It is said that the Buddhism was introduced into Japan around the middle of the 6th Century, and the Buddhist architecture was also introduced together with it. The Japanese architecture was so simple, such as a combination of dug-standing pillars and a straw-thatched roof until that time, but buildings having a foundation stone, a big tiled roof, and wooden frameworks for dispersing weighting (for example, of a tiled roof) on pillars have been built since then.
There are many buildings in the precincts of a temple, and a main hall, a lecture hall and a pagoda are important buildings among them. The main hall is a Buddhist building in which a principal image of a temple is housed, the lecture hall is a Buddhist building in which Buddhist priests lecture or preach the Buddhist scriptures, and the pagoda is a tower in which Buddha’s ashes are housed. The place where the buildings are gathered or the temple buildings themselves are called Garan (temple building or temple complex), and a planar arrangement of the Garans is called Garan arrangement. The Garan arrangement shows us place or generational characteristics of a temple.
Shitennoji Temple is the first Japanese Temple in the Buddha’s law, and it is said that the temple started to be built in 593 at the wish of Shotoku Taishi (Prince Shotoku). The temple has an ordered left-right symmetry Garan arrangement in which an inner gate stands in the southernmost area, a five-storied pagoda, a main hall, and a lecture hall form a straight line in this order in a northern direction from the gate, and the buildings are surrounded by a cloister. In Shitennoji Temple, this area is called Central Garan. The arrangement follows a Chinese style, because the temple was built in the early period of the introduction of the Buddhism.
This is the inner gate at the southernmost area, which is a Deva gate.
The inner gate viewed from the inside of the Garan.
Next, this is the five-storied pagoda.
The pagoda origins from a stupa in which the Buddha’s ashes are placed and covered with soil, but when Buddhism was introduced to Japan, the stupa was changed to a pagoda style including the stupa in it. In the Asuka period (593-710), the most important building was the pagoda rather than the main hall, because people thought that the Buddha’s ashes are a substitute of Buddha (now, the main hall is the most important building because the principal image of a temple is deified in it). This five-storied pagoda that we see now was rebuilt in 1959 (the eighth), and is constructed with reinforced concrete.
The five-storied pagoda viewed from the west.
The main hall stands at the northside of the five-storied pagoda, which was rebuilt in 1961. Kuze Kannon Bosatsu (Guze Guanyin) image is deified in the main hall. You are not allowed to enter the hall but can look in at the door.
The main hall viewed from the south. The building behind it is the lecture hall.
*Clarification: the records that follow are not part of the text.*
Computed values

Within r2SCAN+D3(BJ), C14N2H6TeSe in #1 is found to have a density of 2.343 g/cm³, a mean distance to the nearest neighbour of 1.267 Å, a lattice constant a of 4.642 Å, a lattice constant b of 6.981 Å, a lattice constant c of 9.416 Å and a mean distance from the Te site to its 2 nearest neighbours of 2.100 Å.
Within HSE06+D3(BJ), SeTe in #12 ((001)-plane biaxial strain: +1%) is found to have a theoretical band gap of 0.00 eV. Experimentally, unstrained Se0.5Te0.5 (alloy, P3121) has an optical gap of 0.75 eV (approximate, nominal composition, optical absorption).
Within PET-OMAD-S (machine-learned potential), KAgC2N2 in R-3m (-2% uniaxial strain along [1-100]) is found to have an energy relative to the unstrained cell of 0.343 meV/atom and a uniaxial stress, positive in tension of -0.213 GPa.
HfTiNi2Ge4 in #99 was studied in MACE-MPA-0 (machine-learned potential), where its volume equals 15.5 Å³ per atom.
X2-Y2SiO5 ((010)-plane biaxial strain: +1%) was studied in DFT (r2SCAN), where its energy relative to the unstrained cell equals 1.881 meV/atom and its mean in-plane stress, positive in tension equals 2.519 GPa.
Within hybrid DFT (HSE06), CrPt2In in P4/mmm (+2.4% biaxial strain in the (001) plane) (remark: doubtful: the run may have ended in a false, metastable or unconverged electronic or spin state) is found to have a net magnetic moment of 0.02 μB per atom.
Sn3SSe3Te2 in #156 was studied in rev-vdW-DF2, where its formation energy equals -0.25 eV per atom.
Within DFT (r2SCAN), HfTa2SiC4 in #156 is found to have a density of 9.469 g/cm³, a mean distance to the nearest neighbour of 2.013 Å, a lattice constant a of 3.358 Å, a lattice constant c of 11.07 Å and a mean distance from the Hf site to its 4 nearest neighbours of 2.140 Å.
Pd5AuAgIn5 in #8 was studied in DFT (LDA) (remark: doubtful: it includes the strain energy of another functional's geometry), where its formation energy equals -0.34 eV per atom.
Within WC, Zr2NbNi4Si4 in #44 is found to have a density of states within about 0.4 eV of the Fermi level of 0.520 states/eV per atom.
CdHgSSe in #46 ((001)-plane biaxial strain: +3%) was studied in DFT (r2SCAN), where its theoretical band gap equals 0.16 eV.
Within hybrid DFT (HSE06), ZnRhH6 in R-3 is found to have a density of states within about 0.2 eV of the Fermi level of 0.070 states/eV per atom.
Within DFT (LDA), URhSn in #189 (remark: doubtful: it includes the strain energy of another functional's geometry) is found to have a formation energy of -0.32 eV per atom.
Ag2Zn5Al in Pbam was studied in DFT-PBEsol, where its density of states within about 0.4 eV of the Fermi level equals 0.315 states/eV per atom.
MgHg5Te6 in #156 was studied in M06-SX, where its theoretical smallest direct gap equals 0.411 eV.
Within DFT-PBEsol, ordered Sn0.4375Ge0.4375Si0.125 in #156 (-3% biaxial strain in (10-10), no Poisson relaxation) is found to have an energy relative to the unstrained cell of 23.70 meV/atom and a mean in-plane stress, positive in tension of -4.745 GPa.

The lecture hall is located at the northernmost area. You can enter the lecture hall if you keep walking on the cloister. Deified there are images of Amida Nyorai (Amithaba) and Juichimen Kannon Bosatsu (eleven-faced Guanyin).
The Garans are aligned exactly in a north-south direction. I wonder how people made the measurement 1,400 years ago.
This is a Torii Gate which is one of the respectable structures in Shitennoji Temple. It was built in 1294 and is built of stone, whose name is Ishi-no-Torii (Stone Torii Gate). On the vernal equinox day and the autumnal equinox day, the sun sets on the center line of the Torii gate.
This is the goshuin (red sheal) which I got in Shitennoji Temple.